In game theory, the term zero-sum is used to define specific situations in which the gain or loss of one player leads to the same loss or gain of another player: for example, if one player wins a given sum, the other player will lose the same amount.
The author defines racism in her home country, the United States, as a zero-sum hierarchy. Data shows that many white people do not believe that an increase in black rights is a logical and necessary step to level the playing field or achieve equality, but that it will result in them losing out. In essence, McGhee maintains that racism works like a zero-sum game, whereby the rights won by black people are perceived as a loss of rights for white people.
The author studied the data and decided to explore this mentality further. In order to understand where racism comes from, and how to fight it, we must go to the source, analyse it, and try to resolve the conflicts and misunderstandings from which it originated.
According to the author, racism in America is the result of various factors that are all connected to the economic interests of the country’s tiny clique of multimillionaires.
In order to understand why so many people believe that they will lose out if others start winning rights, we first have to analyse the history of the colonisation of the Americas. Not all European settlers who landed on the American continent were landowners or nobles; the vast majority of them, especially of the British settlers, were poor, humble, and disadvantaged people, who travelled to America with the hope of finding opportunities and creating a better future for themselves, leaving behind a life of destitution in their home countries. The Native peoples in the Americas, however, paid the heaviest price for the sudden influx of Europeans, as their land and possessions were taken away and given to the settlers. The poor white settlers were happy with their new privileged status over the enslaved and disenfranchised black and Native peoples: life was hard in the new country, but at least they had it better than other groups of people, thanks to a simple birthright that could not be taken away from them, namely the colour of their skin.

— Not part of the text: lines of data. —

Relaxed structures: Pm-3m HoRh(111) on I41/amd Mg2NF(100)

4 cells of HoRh(111) on 2 of Mg2NF(100), with [1-21] along [010]; the film is strained by +4.6% and +0.6% in the plane and −2.2% along its normal. The learned potential PET-MAD placed the film on the substrate, for up to three pairs of terminations. DFT then relaxed up to 6 Å on each side of the interface, with the rest of the substrate held and the rest of the film rigid, and the same atoms of each slab alone.

The interface (36 F, 24 Ho, 72 Mg, 36 N and 24 Rh atoms), relaxed in r2SCAN+rVV10:
192
Lattice="8.3123 0 0 0 9.9865 0 0 0 43.2" pbc="T T F"
Mg 4.152 2.887 7.03
Mg 8.309 2.887 7.03
Mg 2.074 4.595 7.031
Mg 6.23 4.595 7.031
F 2.077 7.616 6.969
F 6.233 7.616 6.969
F 4.151 9.858 6.969
F 8.307 9.858 6.969
Mg 2.077 0.443 7.147
Mg 6.233 0.443 7.147
N 2.075 2.478 7.119
N 6.231 2.478 7.119
N 4.152 5.004 7.117
N 8.308 5.004 7.117
Mg 4.149 7.041 7.145
Mg 8.305 7.041 7.145
Mg 2.076 7.857 9.147
Mg 6.232 7.857 9.147
Mg 4.154 9.614 9.15
Mg 8.31 9.614 9.15
N 2.075 0.006 9.177
N 6.231 0.006 9.177
Mg 2.076 2.165 9.204
Mg 6.232 2.165 9.204
F 4.154 2.517 9.225
F 8.31 2.517 9.225
F 2.076 4.97 9.224
F 6.232 4.97 9.224
Mg 4.154 5.32 9.203
Mg 8.31 5.32 9.203
N 4.154 7.48 9.177
N 8.31 7.48 9.177
Mg 2.077 0.367 11.269
Mg 6.233 0.367 11.269
N 2.077 2.494 11.289
N 6.234 2.494 11.289
Mg 4.155 2.865 11.281
Mg 8.311 2.865 11.281
Mg 2.077 4.623 11.282
Mg 6.233 4.623 11.282
N 4.155 4.994 11.288
N 8.311 4.994 11.288
Mg 4.155 7.12 11.269
Mg 8.311 7.12 11.269
F 2.077 7.51 11.259
F 6.233 7.51 11.259
F 0 9.967 11.258
F 4.156 9.967 11.258
N 2.078 0 13.355
N 6.234 0 13.355
Mg 2.078 2.128 13.355
Mg 6.234 2.128 13.355
F 0 2.497 13.355
F 4.156 2.497 13.355
F 2.078 4.993 13.355
F 6.234 4.993 13.355
Mg 0 5.362 13.355
Mg 4.156 5.362 13.355
N 0 7.49 13.355
N 4.156 7.49 13.355
Mg 2.078 7.859 13.355
Mg 6.234 7.859 13.355
Mg 0 9.618 13.355
Mg 4.156 9.618 13.355
F 0 0 15.434
F 4.156 0 15.434
Mg 2.078 0.369 15.434
Mg 6.234 0.369 15.434
N 2.078 2.497 15.434
N 6.234 2.497 15.434
Mg 0 2.865 15.434
Mg 4.156 2.865 15.434
Mg 2.078 4.625 15.434
Mg 6.234 4.625 15.434
N 0 4.993 15.434
N 4.156 4.993 15.434
Mg 0 7.121 15.434
Mg 4.156 7.121 15.434
F 2.078 7.49 15.434
F 6.234 7.49 15.434
N 2.078 0 17.512
N 6.234 0 17.512
Mg 2.078 2.128 17.512
Mg 6.234 2.128 17.512
F 0 2.497 17.512
F 4.156 2.497 17.512
F 2.078 4.993 17.512
F 6.234 4.993 17.512
Mg 0 5.362 17.512
Mg 4.156 5.362 17.512
N 0 7.49 17.512
N 4.156 7.49 17.512
Mg 2.078 7.859 17.512
Mg 6.234 7.859 17.512
Mg 0 9.618 17.512
Mg 4.156 9.618 17.512
F 4.146 0.01 19.622
Mg 2.075 0.366 19.599
Mg 6.245 0.378 19.585
N 2.08 2.497 19.594
N 6.235 2.504 19.58
Mg 0.001 2.881 19.585
Mg 4.158 2.878 19.599
Mg 2.08 4.639 19.619
Mg 6.23 4.63 19.606
N 4.156 5.006 19.621
N 8.31 4.996 19.604
Mg 4.159 7.124 19.606
Mg 8.301 7.104 19.602
F 2.071 7.499 19.614
F 6.23 7.5 19.589
F 0.018 9.95 19.583
Mg 0.01 9.564 21.635
N 2.043 0.001 21.724
N 6.282 0.031 21.652
Mg 6.221 2.131 21.654
Mg 2.105 2.154 21.666
F 4.164 2.567 21.676
F 0.005 2.67 21.657
F 2.076 5.017 21.745
Mg 8.283 5.319 21.711
Mg 4.173 5.376 21.745
N 8.279 7.445 21.684
N 4.168 7.512 21.682
Mg 2.078 7.805 21.71
Mg 6.228 7.9 21.686
Mg 4.149 9.654 21.696
F 6.227 4.925 21.757
F 2.048 7.112 23.617
F 4.159 0.232 23.699
N 6.26 2.433 23.671
N 2.076 2.572 23.671
Mg 0.007 2.813 23.704
F 6.129 8.093 23.721
Mg 6.188 0.268 23.776
Mg 2.111 0.394 23.843
Mg 0.033 7.147 23.764
Mg 4.204 7.279 23.779
Mg 4.147 2.893 23.944
Mg 6.234 4.614 23.931
Mg 2.082 4.782 23.893
N 8.277 4.977 23.965
N 4.197 5.118 23.959
F 0.258 9.343 24.203
Rh 2.002 2.392 25.78
Rh 6.275 2.363 25.758
Rh 7.007 6.639 26.002
Rh 3.288 8.209 26.161
Ho 4.208 5.613 26.294
Ho 0.045 4.174 26.353
Ho 0.244 8.775 26.537
Ho 4.195 0.9 26.627
Rh 1.476 6.217 27.576
Rh 5.744 8.574 27.56
Rh 1.482 0.881 27.806
Rh 5.55 3.715 27.81
Ho 7.063 1.214 28.357
Ho 2.744 3.512 28.428
Ho 6.934 6.155 28.584
Ho 2.917 8.471 28.641
Rh 4.266 1.075 29.473
Rh 0.064 3.643 29.474
Rh 4.191 6.004 29.492
Rh 0.093 8.595 29.468
Ho 1.445 1.078 30.448
Ho 5.592 3.572 30.438
Ho 1.45 6.036 30.392
Ho 5.672 8.65 30.379
Rh 6.997 1.084 31.365
Rh 2.841 3.581 31.365
Rh 6.997 6.077 31.365
Rh 2.841 8.574 31.365
Ho 4.233 1.085 32.298
Ho 0.077 3.582 32.298
Ho 4.233 6.078 32.298
Ho 0.077 8.575 32.298
Rh 1.468 1.082 33.344
Rh 5.624 3.578 33.344
Rh 1.468 6.075 33.344
Rh 5.624 8.572 33.344
Ho 7.016 1.084 34.221
Ho 2.86 3.58 34.221
Ho 7.016 6.077 34.221
Ho 2.86 8.574 34.221
Rh 4.24 1.082 35.11
Rh 0.084 3.579 35.11
Rh 4.24 6.076 35.11
Rh 0.084 8.572 35.11
Ho 1.516 1.086 36.118
Ho 5.673 3.583 36.118
Ho 1.516 6.079 36.118
Ho 5.673 8.576 36.118

The strained slab of Pm-3m HoRh(111) alone (24 Ho and 24 Rh atoms), relaxed in r2SCAN+rVV10:
48
Lattice="8.3123 0 0 0 9.9865 0 0 0 24" pbc="T T F"
Rh 7.14 1.097 7.06
Rh 2.984 3.593 7.06
Rh 7.14 6.09 7.06
Rh 2.984 8.587 7.06
Ho 4.255 1.106 7.498
Ho 0.099 3.602 7.498
Ho 4.255 6.099 7.498
Ho 0.099 8.595 7.498
Rh 1.512 1.107 8.515
Rh 5.668 3.603 8.515
Rh 1.512 6.1 8.515
Rh 5.668 8.596 8.515
Ho 7.023 1.108 9.526
Ho 2.867 3.605 9.526
Ho 7.023 6.101 9.526
Ho 2.867 8.598 9.526
Rh 4.245 1.109 10.41
Rh 0.088 3.605 10.41
Rh 4.245 6.102 10.41
Rh 0.088 8.599 10.41
Ho 1.478 1.11 11.346
Ho 5.634 3.607 11.346
Ho 1.478 6.103 11.346
Ho 5.634 8.6 11.346
Rh 7.004 1.111 12.334
Rh 2.848 3.608 12.334
Rh 7.004 6.104 12.334
Rh 2.848 8.601 12.334
Ho 4.24 1.112 13.267
Ho 0.084 3.609 13.267
Ho 4.24 6.106 13.267
Ho 0.084 8.602 13.267
Rh 1.474 1.109 14.314
Rh 5.63 3.606 14.314
Rh 1.474 6.102 14.314
Rh 5.63 8.599 14.314
Ho 7.022 1.111 15.191
Ho 2.866 3.607 15.191
Ho 7.022 6.104 15.191
Ho 2.866 8.601 15.191
Rh 4.246 1.109 16.08
Rh 0.09 3.606 16.08
Rh 4.246 6.103 16.08
Rh 0.09 8.599 16.08
Ho 1.523 1.113 17.087
Ho 5.679 3.61 17.087
Ho 1.523 6.106 17.087
Ho 5.679 8.603 17.087

The interface (36 F, 24 Ho, 72 Mg, 36 N and 24 Rh atoms), relaxed in r2SCAN+rVV10:
192
Lattice="8.3123 0 0 0 9.9865 0 0 0 43.2" pbc="T T F"
F 2.077 7.616 6.833
F 6.233 7.616 6.833
F 4.151 9.858 6.833
F 8.307 9.858 6.833
Mg 4.152 2.887 6.894
Mg 8.309 2.887 6.894
Mg 2.074 4.595 6.895
Mg 6.23 4.595 6.895
Mg 2.077 0.443 7.011
Mg 6.233 0.443 7.011
N 2.075 2.478 6.983
N 6.231 2.478 6.983
N 4.152 5.004 6.981
N 8.308 5.004 6.981
Mg 4.149 7.041 7.009
Mg 8.305 7.041 7.009
N 2.075 0.006 9.041
N 6.231 0.006 9.041
N 4.154 7.48 9.04
N 8.31 7.48 9.04
Mg 2.076 7.857 9.011
Mg 6.232 7.857 9.011
Mg 4.154 9.614 9.014
Mg 8.31 9.614 9.014
Mg 2.076 2.165 9.068
Mg 6.232 2.165 9.068
F 4.154 2.517 9.089
F 8.31 2.517 9.089
F 2.076 4.97 9.088
F 6.232 4.97 9.088
Mg 4.154 5.32 9.067
Mg 8.31 5.32 9.067
Mg 2.077 0.367 11.133
Mg 6.233 0.367 11.133
Mg 4.155 2.865 11.145
Mg 8.311 2.865 11.145
Mg 2.077 4.623 11.146
Mg 6.233 4.623 11.146
Mg 4.155 7.12 11.133
Mg 8.311 7.12 11.133
F 2.077 7.51 11.123
F 6.233 7.51 11.123
F 0 9.967 11.122
F 4.156 9.967 11.122
N 2.077 2.494 11.153
N 6.234 2.494 11.153
N 4.155 4.994 11.152
N 8.311 4.994 11.152
N 2.078 0 13.219
N 6.234 0 13.219
Mg 2.078 2.128 13.219
Mg 6.234 2.128 13.219
F 0 2.497 13.219
F 4.156 2.497 13.219
F 2.078 4.993 13.219
F 6.234 4.993 13.219
Mg 0 5.362 13.219
Mg 4.156 5.362 13.219
N 0 7.49 13.219
N 4.156 7.49 13.219
Mg 2.078 7.859 13.219
Mg 6.234 7.859 13.219
Mg 0 9.618 13.219
Mg 4.156 9.618 13.219
F 0 0 15.297
F 4.156 0 15.297
Mg 2.078 0.369 15.297
Mg 6.234 0.369 15.297
N 2.078 2.497 15.297
N 6.234 2.497 15.297
Mg 0 2.865 15.297
Mg 4.156 2.865 15.297
Mg 2.078 4.625 15.297
Mg 6.234 4.625 15.297
N 0 4.993 15.297
N 4.156 4.993 15.297
Mg 0 7.121 15.297
Mg 4.156 7.121 15.297
F 2.078 7.49 15.297
F 6.234 7.49 15.297
N 2.078 0 17.376
N 6.234 0 17.376
Mg 2.078 2.128 17.376
Mg 6.234 2.128 17.376
F 0 2.497 17.376
F 4.156 2.497 17.376
F 2.078 4.993 17.376
F 6.234 4.993 17.376
Mg 0 5.362 17.376
Mg 4.156 5.362 17.376
N 0 7.49 17.376
N 4.156 7.49 17.376
Mg 2.078 7.859 17.376
Mg 6.234 7.859 17.376
Mg 0 9.618 17.376
Mg 4.156 9.618 17.376
Mg 6.253 0.361 19.447
N 6.245 2.504 19.447
Mg 2.063 4.592 19.448
N 4.136 4.987 19.448
F 4.128 0.013 19.48
Mg 2.046 0.376 19.482
N 2.07 2.479 19.458
Mg 4.15 2.834 19.478
Mg 0.01 2.892 19.453
Mg 6.241 4.645 19.467
N 0.013 5.017 19.469
Mg 0.027 7.119 19.49
Mg 4.144 7.135 19.452
F 6.264 7.468 19.495
F 2.062 7.588 19.482
F 0.015 9.886 19.47
Mg 6.372 2.136 21.494
F 4.093 2.362 21.525
F 0.048 2.628 21.504
F 6.3 5.074 21.516
Mg 4.053 5.351 21.47
N 4.133 7.493 21.516
Mg 4.156 9.652 21.516
N 6.266 9.973 21.497
N 2.021 0.032 21.642
Mg 2 2.172 21.619
F 1.987 4.781 21.604
Mg 0.037 5.333 21.637
Mg 6.238 7.84 21.561
Mg 2.091 7.902 21.606
Mg 8.302 9.588 21.6
N 0.054 7.46 21.688
F 4.199 0.039 23.496
Mg 6.084 0.462 23.512
N 6.264 2.486 23.519
Mg 4.228 2.865 23.518
Mg 6.169 4.545 23.483
N 4.133 4.947 23.454
Mg 4.302 6.971 23.551
F 6.17 7.568 23.609
Mg 2.267 0.315 23.735
Mg 8.146 7.194 23.846
N 2.164 2.439 23.881
Mg 2.096 4.628 23.88
N 8.199 5.046 23.904
F 2.546 7.88 24.033
F 7.891 9.736 24.038
Mg 8.237 2.781 24.255
Ho 2.672 2.428 26.148
Ho 7.519 5.142 26.153
Ho 2.828 7.639 26.307
Ho 7.379 9.968 26.303
Rh 4.423 0.043 27.13
Rh 4.382 5.108 27.12
Rh 0.202 2.547 27.208
Rh 0.272 7.554 27.2
Ho 5.736 2.587 27.893
Ho 5.765 7.519 27.998
Ho 1.671 0.071 28.215
Ho 1.717 5.024 28.162
Rh 7.19 0.059 29.008
Rh 3.03 2.545 29.035
Rh 7.211 5.046 28.994
Rh 3.016 7.56 29.049
Ho 4.452 0.074 29.935
Ho 4.456 5.039 29.926
Ho 0.203 2.569 29.997
Ho 0.222 7.528 30.008
Rh 5.785 2.552 30.817
Rh 5.779 7.55 30.845
Rh 1.644 0.058 30.923
Rh 1.656 5.048 30.902
Ho 7.163 0.056 31.868
Ho 3.007 2.553 31.868
Ho 7.163 5.049 31.868
Ho 3.007 7.546 31.868
Rh 4.4 0.052 32.828
Rh 0.244 2.549 32.828
Rh 4.4 5.045 32.828
Rh 0.244 7.542 32.828
Ho 1.629 0.053 33.725
Ho 5.785 2.55 33.725
Ho 1.629 5.046 33.725
Ho 5.785 7.543 33.725
Rh 7.153 0.048 34.748
Rh 2.996 2.545 34.748
Rh 7.153 5.041 34.748
Rh 2.996 7.538 34.748
Ho 4.396 0.049 35.803
Ho 0.24 2.546 35.803
Ho 4.396 5.043 35.803
Ho 0.24 7.539 35.803
Rh 1.512 0.037 36.27
Rh 5.668 2.533 36.27
Rh 1.512 5.03 36.27
Rh 5.668 7.527 36.27

The strained slab of Pm-3m HoRh(111) alone (24 Ho and 24 Rh atoms), relaxed in r2SCAN+rVV10:
48
Lattice="8.3123 0 0 0 9.9865 0 0 0 24" pbc="T T F"
Ho 7.157 0.064 7.068
Ho 3.001 2.561 7.068
Ho 7.157 5.058 7.068
Ho 3.001 7.554 7.068
Rh 4.427 0.064 8.019
Rh 0.271 2.561 8.019
Rh 4.427 5.057 8.019
Rh 0.271 7.554 8.019
Ho 1.646 0.064 8.889
Ho 5.802 2.561 8.889
Ho 1.646 5.057 8.889
Ho 5.802 7.554 8.889
Rh 7.193 0.064 9.768
Rh 3.037 2.561 9.769
Rh 7.193 5.057 9.768
Rh 3.037 7.554 9.768
Ho 4.42 0.064 10.78
Ho 0.264 2.56 10.78
Ho 4.42 5.057 10.78
Ho 0.264 7.553 10.78
Rh 1.65 0.064 11.688
Rh 5.806 2.56 11.688
Rh 1.65 5.057 11.688
Rh 5.806 7.553 11.688
Ho 7.179 0.062 12.682
Ho 3.023 2.559 12.682
Ho 7.179 5.056 12.682
Ho 3.023 7.552 12.682
Rh 4.417 0.059 13.641
Rh 0.261 2.555 13.641
Rh 4.417 5.052 13.641
Rh 0.261 7.548 13.641
Ho 1.645 0.059 14.539
Ho 5.801 2.556 14.539
Ho 1.645 5.053 14.539
Ho 5.801 7.549 14.539
Rh 7.169 0.054 15.561
Rh 3.013 2.551 15.561
Rh 7.169 5.048 15.561
Rh 3.013 7.544 15.561
Ho 4.412 0.056 16.616
Ho 0.256 2.552 16.616
Ho 4.412 5.049 16.616
Ho 0.256 7.546 16.616
Rh 1.529 0.043 17.083
Rh 5.685 2.54 17.083
Rh 1.529 5.036 17.083
Rh 5.685 7.533 17.083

From the very beginning, therefore, society in America was founded on the hierarchisation of people according to their skin colour, whereby even the poorest whites felt lucky and privileged compared to people of colour. At the same time, the rich continued to enslave, mistreat, and exploit Native populations and people of colour, profiting from this hierarchy while keeping poor whites in check.
This racial hierarchisation is the root cause of the zero-sum mentality: since social differentiation is based on a supposed superiority over lower classes, making everyone equal narrows the gap, and effectively robs white people of their privilege.
Landowners, especially, encouraged this model, as it allowed them to exploit two main advantages: on the one hand, defining Natives and people of colour as inferior justified the fact that they were mistreated and enslaved; on the other hand, it created a division between poor whites and poor people of colour, and telling poor whites that they were superior discouraged uprisings that would have upset the order of things. In short, the rich elite maintained the status quo of their privileged class by making the poor white classes believe that they were superior.
The zero sum at the heart of racism, therefore, benefits a very small clique of multi-millionaires, who still have every interest in maintaining and supporting the status quo. It does not benefit anyone else, because it is based on a method of control that prevents people from standing up to exploitation and socially progressing.